Education Minister Hekia Parata today acknowledged the resignation Ms Longstone, and thanked her for her efforts leading the Ministry.
Ms Longstone’s resignation was announced this afternoon by State Services Commissioner Iain Rennie.
“I acknowledge Ms Longstone’s efforts during her time at the Ministry,” Ms Parata says in a brief statement.
“It has been a difficult period and there have been a series of tough issues to deal with.
“I will be making no further comment on the departure of Ms Longstone.
Mr Rennie says with two years left to run on the contract, Ms Longstone will be receiving some form of compensation.

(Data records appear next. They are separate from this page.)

Predictions of a model fitted to DFT for materials that may not exist (not first-principles results)

When Ba3Pd2Zn [Pnma] is calculated with ML-r²SCAN, the crystal binding energy relative to isolated atoms is 3.10 eV atom⁻¹.
When rhombohedral sodium strontium bismuth selenide NaSr$_{7}$Bi$_{3}$Se$_{3}$ [R3] is calculated with ML-DD-r2SCANH with spin-orbit coupling, the excess of the smallest direct bandgap over the fundamental bandgap at the DD-r2SCANH level is 0.000 eV.
When monoclinic zirconium aluminum vanadium germanide Zr$_{3}$Al$_{3}$VGe$_{22}$ [P2/m] is calculated with ML-r²SCAN, the maximum local magnetic moment is 1.61 Bohr magnetons.
When triclinic SrCeGd$_{11}$Cu$_{3}$O$_{24}$ [P1] is calculated with ML-r²SCAN, the band-gap shift per unit pressure is -1 meV/GPa.
When rhombohedral tantalum copper germanide TaCu$_{8}$Ge$_{3}$ [R3m] is calculated with ML-r²SCAN, the reflectivity for light of wavelength 633 nm is 65.3 %.
When Ba2FeAl3O8 [P21] is calculated with ML-r2SCAN+U, the isochoric specific heat capacity (298 K) is 0.476 kJ/(kg K).
We ran ML-HSE on cubic K$_{2}$AcAtO$_{6}$ [Fm$\bar{3}$m] and found that its estimated min. direct gap (incl. SOC) is 2.56 eV.
When tetragonal beryllium chromium oxide Be$_{15}$CrO$_{16}$ [P$\bar{4}$m2] is calculated with ML-r2SCAN+U, the single-crystal elastic constant C11 is 449 GPa.
When monoclinic Tm$_{3}$Si$_{2}$O$_{7}$Cl$_{3}$ [P2$_{1}$] is calculated with ML-r²SCAN, the piezoelectric coefficient d$_{33}$ maximized over crystal orientation is 4.1 pC/N.
When trigonal calcium nickel molybdenum oxide CaNiMo$_{2}$O$_{8}$ [P$\bar{3}$m1] is calculated with ML-HSE, the α$_{e}$ is 18.3 Å³ per formula unit.
We ran ML-r²SCAN on BaAg2GeS4 [I222] and found that its estimated change in band gap per unit volumetric strain is 1.80 eV.
When monoclinic C$_{8}$Cl$_{8}$FBrO$_{2}$ [P2$_{1}$/c] is calculated with ML-r2SCAN + SOC, the coefficient α of the linear-in-k spin splitting in the conduction band is 0.0000 eV Å.
We ran ML-r2SCAN+rVV10 on orthorhombic C$_{7}$H$_{4}$N$_{2}$O$_{2}$ [P2$_{1}$2$_{1}$2$_{1}$] and found that its estimated E$_{g}$^dir is 2.49 eV.
When Ca6Bi2SbP [P21/c] is calculated with ML-r2SCAN+rVV10, the highest zone-centre LO frequency is 303 1/cm.
We ran ML-r²SCAN on trigonal KAgSF$_{6}$ [P312] and found that its gap to the next-higher conduction band is 1.35 eV.
We ran ML-r²SCAN on hexagonal Nd3MnInS7 [P6_3] (at 300 K) and found that its median relaxation time τ of the heat carriers is 13.4 ps.
We ran ML-r2SCAN + SOC on monoclinic rubidium magnesium zinc sulfide Rb$_{2}$MgZn$_{2}$S$_{4}$ [C2/m] and found that its energy separation of the spin-split conduction bands is 0.0 meV.
When K2YScTe4 [P2/m] is calculated with ML-r2SCAN+rVV10 shifted to the HSE06 gap, the birefringence Δn at 589 nm is 0.45.
We ran ML-r²SCAN on rhombohedral Au$_{6}$Ge$_{2}$Si [R$\bar{3}$m] and found that its volumetric mass density is 13.5 g/cc.
We ran ML-r2SCAN+rVV10 on rhombohedral N$_{17}$H$_{19}$RuO$_{2}$ [R3m] and found that its electron DOS effective mass is 15.4 m_e.
When Sc16Al2C8Se3S3 [P4mm] is calculated with ML-r²SCAN, the single-crystal elastic constant C11 is 239 GPa.
When YNbO4 [P2/c] is calculated with ML-r2SCAN shifted to the HSE06 gap, the estimated optical absorption onset relative to E$_{g}$ is 0.316 eV.
We ran ML-r2SCAN+rVV10 on rhombohedral Mg$_{2}$SbTe [R3m] and found that its single-crystal elastic constant C13 is 28 GPa.
We ran ML-r2SCAN+rVV10 shifted to the HSE06 gap on AlCl2F [Immm] and found that its ideal PCE at 0.5 μm absorber thickness (direct transitions only) is 0.0 %.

“Consideration will be made for the fact she has finished her contract early.”
Her role finishes on February 8 and former social development ministry ceo Peter Hughes will step in the following day as acting ceo until a permanent replacement is found.
Since Australian company Talent2 (formerly Morgan & Banks) was paid $30 million to develop Novopay four months ago, thousands of teachers have been incorrectly paid or not paid at all.
Earlier last month another hole in the Novopay payroll system emerged when it was discovered a school could see the pay, and edit details, of a teacher who worked for another school.
Mr Rennie says he and Ms Longstone came to the view a change in leadership was required, in the best interests of the ministry.
“Lesley is a highly capable and dedicated professional who has been strongly committed to achieving better education outcomes for all New Zealanders”
He has not ruled out reappointing Ms Longstone in the future “for the right role.”
“There‘s clearly been a strained relationship between the minister and chief executive. Clearly there’s now an opportunity for the ministry to go forward.”
Mr Rennie says from time to time chief executives and ministers will have strained relationships, but most of it never becomes public.
“I have a responsibility for thinking about how any ministry goes forward, and this is a critical ministry for New Zealand. It spends over $12 billion of taxpayers’ money, it’s dealing with one of the important issues of our future. Key to any ministry succeeding is an effective relationship between a minister and ceo.”
Mr Rennie says clearly if it is not the case, as in this example, then something needs to change.
Details have not yet been released of Ms Longstone’s payout but Mr Rennie says the package falls within the auditor-general’s guidelines for severance payments in the public sector.